Graduate English Student Conference Call for Papers


By UST Graduate English Program 

The UST graduate English program will hold its annual conference for graduate students on FRIDAY, APRIL 27, 2012, 12:30-8 P.M. in the new Anderson Student Center.  While papers addressing any aspect of literature and culture will be considered, the graduate program particularly welcomes proposals for papers exploring the topic of "Writing as a Public Act."
 
As an election year is before us, the idea of how writing is used in the public forum comes to the forefront, and with it a set of more particular questions of how the activity or the vocation of writing as a creative or artistic endeavor might be understood in this context.  For instance:
 
How can we distinguish between the “public” and the “political” dimensions of  a literary text, or of the activity of attempting to bring such a text into being and to share it with readers? 
 
How do writers influence political rhetoric?  How do they raise consciousness about central social concerns?  What is the role, historically and today, of protest poetry, postcolonial narratives, satires and cultural critiques?  Does writing polemically or advocating for social justice strip literary art of its artistry? 
 
Many writers of the past and today see their role as advocating for certain viewpoints within their art; others think that art must somehow remain “universal” or depoliticized; how are we to understand / balance / adjudicate among the claims of the ethical, the rhetorical, and the aesthetic in our consideration of the literary or cultural text?
 
We invite writers to submit papers that focus on these themes in their broad contexts.  What are the theoretical challenges of reading texts that deal with these concerns?

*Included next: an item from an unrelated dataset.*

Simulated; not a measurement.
{"formula": "CsRa2Ni2F9", "space_group": "R3m", "property": "effective masses", "method": {"name": "r²SCAN+U without spin–orbit coupling or phonons, as the bare bands' conductivity masses, averaged over each edge's carriers at 300 K", "program": "The DFT code and BoltzTraP2 26.3.1"}, "notes": ["A carrier's mass is the harmonic mean over directions.", "The distance to the next band is the least at one k-point, among the states within 0.1 eV of the edge.", "A density-of-states mass is that of one band with both spins which would hold as many carriers.", "Spin–orbit coupling on its heavy atoms can change the masses markedly.", "The moments are held in their order, which a real crystal may have lost at 300 K. Another order, even of nearly the same energy, can halve or double a heavy mass.", "Values are capped at 50 mₑ. A heavier mass is only rough, and the interpolation's noise can make it far too light.", "These masses can depend strongly on the U, and with the same U two codes differed by a quarter in one of our tests. Real carriers in such a crystal may hop as small polarons, which are left out.", "Coordinates of k are in the reciprocal axes of the conventional cell.", "The remaining notes are on the crystal's structure and ground state.", "Nearly all the compounds of Ra from which the hull is built are copies of like elements' compounds, so a missing competing phase is likelier than usual.", "In our tests on five chlorides and bromides, the gap in r²SCAN with a U was up to 1.5 eV too narrow. We have tested no fluoride, whose gap may be several eV too narrow.", "r²SCAN+U can choose the wrong magnetic order, or give one to a crystal that really has none."], "caution": "Some of these results are doubtful; see the notes after them.", "values": {"electron_mass_mₑ": 13, "electron_masses_by_direction_mₑ": {"in the ab plane": 8.6, "along c": "over 50"}, "electron_density_of_states_mass_mₑ": 14, "effective_density_of_conduction_states_at_300_K_per_cm3": 1.4e+21, "conduction_bottom_at": "zone-boundary point k = (0.5, 0, 0.5)", "distance_to_the_next_conduction_band_of_its_spin_eV": 0.05, "distance_to_the_conduction_bottom_of_the_other_spin_eV": 0.02, "hole_mass_mₑ": 49, "hole_masses_by_direction_mₑ": {"in the ab plane": 39, "along c": "over 50"}, "hole_density_of_states_mass_mₑ": 19, "effective_density_of_valence_states_at_300_K_per_cm3": 2.1e+21, "valence_top_at": "zone-boundary point k = (0, 0, 1.5)", "distance_to_the_next_valence_band_of_its_spin_eV": 0.0, "distance_to_the_valence_top_of_the_other_spin_eV": 0.07}, "structure": {"cell": {"a": 5.913, "c": 21.69}, "sites": [["Cs", "3a", 0, 0, 0], ["Ra", "3a", 0, 0, 0.2151], ["Ra", "3a", 0, 0, 0.4209], ["Ni", "3a", 0, 0, 0.6047], ["Ni", "3a", 0, 0, 0.8264], ["F", "9b", 0.1611, 0.8389, 0.5448], ["F", "9b", 0.167, 0.833, 0.317], ["F", "9b", 0.1639, 0.8361, 0.7796]], "relaxed_in": "r²SCAN+U (U = 2.4 eV on Ni)", "starting_structure": "a guess, made by putting other elements into another crystal's structure, with its cell estimated from like compounds, by learned potentials and a fit to DFT's volumes"}, "ground_state": {"method": "r²SCAN+U", "program": "dft", "energy_above_hull_meV_per_atom": 5, "magnetic_order": "ferrimagnetic"}, "notes_on_the_results": {"notes": ["Electrons, whose edge lies at the zone-boundary point k = (0.5, 0, 0.5): 8.63 mₑ in the ab plane and 160 along c, with a harmonic mean of 12.6. Their density-of-states mass, that of one band with both spins which would hold as many carriers as all their valleys do, is 14.3 mₑ. At the edge's own wavevector, the next band of its spin lies 0.19 eV higher. Among the states within 0.1 eV of the edge, that vertical distance falls to about 0.05 eV. The other spin's edge lies about 0.02 eV higher.", "Holes, whose edge lies at the zone-boundary point k = (0, 0, 1.5): 39.3 mₑ in the ab plane and 95 along c, with a harmonic mean of 48.8. Their density-of-states mass, that of one band with both spins which would hold as many carriers as all their valleys do, is 19.0 mₑ. Two bands of one spin meet at the edge, to within 5 meV. The other spin's edge lies about 0.07 eV lower.", "HSE06 puts the valence top at zone-boundary point k = (0.5, 0, 0.5), so the holes' masses may differ from these.", "The remaining notes are on the crystal's structure and ground state.", "Its opposed Ni moments are equal, as in an antiferromagnet, and it counts as ferrimagnetic only because no symmetry relates their sites."], "on_the_method": {"known_error": "We have no test on magnets or on bands as narrow as its electrons' and holes', whose masses depend strongly on the functional and the U, and whose real carriers often hop as small polarons."}}, "run_times": {"this_property": ["r²SCAN+U single point with band energies, 4 runs (14 atoms, 196 k-points, spin-polarised): from 19 s (bands at 32 k-points) to 2.7 min (bands at 320 k-points) on 16 vCPUs, summing to 5.5 min.", "BoltzTraP2, band interpolation and Boltzmann transport (14 atoms, 14 bands, 133 irreducible k-points): 5 s on 4 vCPUs (AMD EPYC).", "Together these used 89 vCPU-minutes."]}}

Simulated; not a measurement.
{"formula": "CaV2O4", "space_group": "P2_1/m", "property": "surface energy and band edges", "of": {"face": "(1 1 0)", "terminations": ["2 O, with Ca (out of CaO2) at 0.22 Å and O at 0.81 Å beneath it as cut", "2 O (out of CaO2), with Ca at 0.79 Å, 2 O at 0.94 Å, V at 1.12 Å, 2 V at 1.22 Å, V at 1.32 Å, 2 O at 1.49 Å, Ca at 1.64 Å, 2 O at 2.30 Å, CaO2 at 2.46 Å and O at 3.11 Å beneath it as cut"]}, "method": {"name": "r²SCAN+U (U = 1 eV on V) on a slab", "program": "dft"}, "notes": ["The cut isn't flat, but goes round some atoms.", "The cut breaks 11.1 V–O (1.97 to 2.08 Å) and 8.3 Ca–O (2.32 to 2.39 Å) bonds per nm², for the two new faces together.", "The slab's two sides differ, so its energy and stress are their means, and any pair of numbers is in the order of the terminations.", "In the slab, the orbitals that have a U started from the crystal's own filling. The free atoms were slightly shaken. The outer ions' other fillings weren't searched, and one may lie lower.", "The slab is bare and stoichiometric. A learned potential (PET-OMat) chose its cut and starting positions, from which r²SCAN+U relaxed it, with its middle held.", "The remaining notes are on the crystal's structure and ground state.", "In our tests on oxides, the gap in r²SCAN with a U missed measured ones by 0.5 eV on average, and was about as often too wide as too narrow.", "r²SCAN+U can choose the wrong magnetic order, or give one to a crystal that really has none."], "caution": "Some of these results are doubtful; see the notes after them.", "values": {"mean_surface_energy_J_per_m2": null, "ionisation_energy_eV": null, "electron_affinity_eV": null}, "structure": {"cell": {"a": 5.117, "b": 11.111, "c": 5.898, "beta": 90.62}, "sites": [["Ca", "2e", 0.1586, 0.25, 0.2589], ["Ca", "2e", 0.5309, 0.25, 0.762], ["V", "2a", 0, 0, 0], ["V", "2c", 0, 0, 0.5], ["V", "4f", 0.4886, 0.5103, 0.7502], ["O", "4f", 0.1557, 0.5995, 0.749], ["O", "4f", 0.18, 0.588, 0.2505], ["O", "4f", 0.3372, 0.104, 0.5133], ["O", "4f", 0.3372, 0.1048, 0.0053]], "relaxed_in": "r²SCAN+U (U = 1 eV on V)", "starting_structure": "a calculated one from the Materials Project", "slab": {"atoms": 168, "thickness_A": 13.9, "surface_cell": {"a": 5.9, "b": 24.47, "gamma": 90.3}}}, "ground_state": {"method": "r²SCAN+U", "program": "dft", "energy_above_hull_meV_per_atom": 23, "magnetic_order": "antiferromagnetic"}, "notes_on_the_results": {"notes": ["Those differ slightly, which adds to the error of any difference between the runs, and can by itself fail a check.", "The slab, or the cell that it's set against, may not have kept the crystal's state of spins and orbitals. So its figures are unreliable, and none is given as a value.", "The remaining notes are on the crystal's structure and ground state.", "The crystal's relaxation began in space group P2_1 with 28 atoms in the primitive cell, and ended within 0.03 Å of the higher symmetry of space group P2_1/m.", "The crystal lies 23 meV per atom above another structure of this formula, one from the Materials Project in space group P2_1/c."], "on_the_method": {"known_error": "None applies, since it gives no value."}}, "run_times": {"this_property": ["The learned potential PET-OMat, first guess at the structure, which DFT may not use (56 atoms): 11 s on 4 vCPUs (AMD EPYC).", "The learned potential PET-OMat, screening and relaxations of candidate slabs, 6 runs: from 9 s (at most 96 atoms) to 8.0 min (at most 200 atoms, 9 faces) on 16 vCPUs, summing to 14 min.", "r²SCAN+U single point, 3 runs (spin-polarised, cell with vacuum): from 21 min (280 atoms, 4 k-points) to 70 min (168 atoms, 30 k-points) on 32 vCPUs (AMD EPYC), summing to 2.3 h.", "r²SCAN+U single point, 12 runs (spin-polarised): from 26 s (56 atoms, 20 k-points) to 21 min (168 atoms, 4 k-points, cell with vacuum) on 16 vCPUs (AMD EPYC), summing to 70 min.", "r²SCAN+U relaxation in a fixed cell, 9 runs (spin-polarised): from 2.2 min (56 atoms, 24 k-points, 6 steps) to 93 min (168 atoms, 6 k-points, cell with vacuum, 39 steps) on 16 vCPUs (AMD EPYC), summing to 2.8 h.", "r²SCAN+U single point, with its SCF unconverged (168 atoms, 4 k-points, spin-polarised, cell with vacuum): 42 min on 32 vCPUs (AMD EPYC).", "r²SCAN+U single point (168 atoms, 4 k-points, spin-polarised, cell with vacuum): 16 h on 32 vCPUs (AMD EPYC).", "r²SCAN+U single point with band energies, 2 runs (spin-polarised): 22 s (56 atoms, 12 k-points, bands at 1 k-point) and 16 min (168 atoms, 9 k-points, bands at 14 k-points, cell with vacuum) on 16 vCPUs (AMD EPYC).", "HSE06 single point with band energies (56 atoms, 12 k-points, bands at 2 k-points, spin-polarised): 1.9 min on 32 vCPUs (AMD EPYC).", "Together these used 677 vCPU-hours.", "These runs were for 4 cuts of its faces together."]}}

We encourage analysis of literary, cultural, cinematic texts that explore themes concerning "writing as a public act" in their political, psychological, social, economic, or philosophical contexts.
 
E-mail two-page (maximum) proposals for individual presentations or for panels of three to Catherine Craft-Fairchild (c9craftfairc@stthomas.edu) by Monday, 3 April 2012.

Final papers should take 15 minutes (20 minutes maximum) to present.